Regarding your second table, which indicates whether a cache
entry is usable with or without revalidation, I think we first
need to nail down the semantics of "proxy-revalidate".

As you point out, this language in 14.8:

  1. If the response includes the "proxy-revalidate" Cache-Control
     directive, the cache MAY use that response in replying to a
     subsequent request, but a proxy cache MUST first revalidate it with
     the origin server, using the request-headers from the new request
     to allow the origin server to authenticate the new request.
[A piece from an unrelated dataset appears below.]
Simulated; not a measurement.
{"formula": "RhTe6Cl3", "space_group": "R-3c", "property": "Bader charges", "method": {"name": "r²SCAN+rVV10, with Bader's analysis of the density", "program": "our DFT code", "known_error": "In our tests on over 100 crystals, our DFT code's and VASP's mean charges of an element differed by 0.01 e in the median, and by about 0.3 e at most, in perchlorates, where our DFT code's match a calculation with all the electrons."}, "notes": ["A Bader charge is not an oxidation state: in a salt it's usually smaller, and in an alloy it also counts how the atoms share the space.", "Our own script averages the atoms' charges, and gives any maximum of the density on a bond between two like atoms of a non-metal or metalloid to those atoms.", "The values leave out spin–orbit coupling.", "The remaining notes are on the crystal's structure and ground state.", "In our tests on compounds of Rh, Ir, Pd, Pt or Au with oxygen or a halogen, the gap in r²SCAN+rVV10 was typically 30 to 50% narrower than HSE06's, which may itself be too wide.", "With spin–orbit coupling a gap in r²SCAN+rVV10 is usually too narrow, so it needn't be nearer the real one than the gap without."], "caution": "The crystal's structure or ground state is in some doubt; see the notes after the results.", "structure": {"cell": {"a": 14.403, "c": 9.692}, "sites": [["Rh", "6a", 0, 0, 0.25], ["Te", "36f", 0.0782, 0.1766, 0.0941], ["Cl", "18e", 0.7318, 0, 0.25]], "relaxed_in": "r²SCAN+rVV10", "starting_structure": "a calculated one from the Materials Project"}, "values": {"mean_charges_e": {"Rh": -0.13, "Te": 0.31, "Cl": -0.59}, "mean_basin_volumes_Å3": {"Rh": 17.5, "Te": 30.1, "Cl": 30.7}}, "ground_state": {"method": "r²SCAN+rVV10", "program": "our DFT code", "energy_above_hull_meV_per_atom": 0, "magnetic_order": "none"}, "notes_on_the_results": {"notes": ["The remaining notes are on the crystal's structure and ground state.", "The ground state's band edges weren't searched for again with spin–orbit coupling, so its gap with that may be too wide."]}, "run_times": {"this_property": ["Our DFT code, r²SCAN+rVV10 single point with Bader charges (20 atoms, 80 k-points): 21 s on 16 vCPUs (AMD EPYC)."]}}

either contradicts or modifies this language in 14.9.4:

    When the must-revalidate directive is present in a response
    received by a cache, that cache MUST NOT use the entry after it
    becomes stale to respond to a subsequent request without first
    revalidating it with the origin server. [...] The proxy-revalidate
    directive has the same meaning as the must- revalidate directive,
    except that it does not apply to non-shared user agent caches.
    
I think we've agreed that this is a bug in the specification.  That
is, we did not intend that the meaning of this cache-control directive
should change when another response header is present.  As you say,
the other interpretation would require "tricky navigation between
sections 13 and 14.8 and 14.9", and that seems like a bad idea.

Both you and Koen have also recently pointed out that the
state-management draft runs into the same confusion over
proxy-revalidate.   Clear evidence that we need to fix this!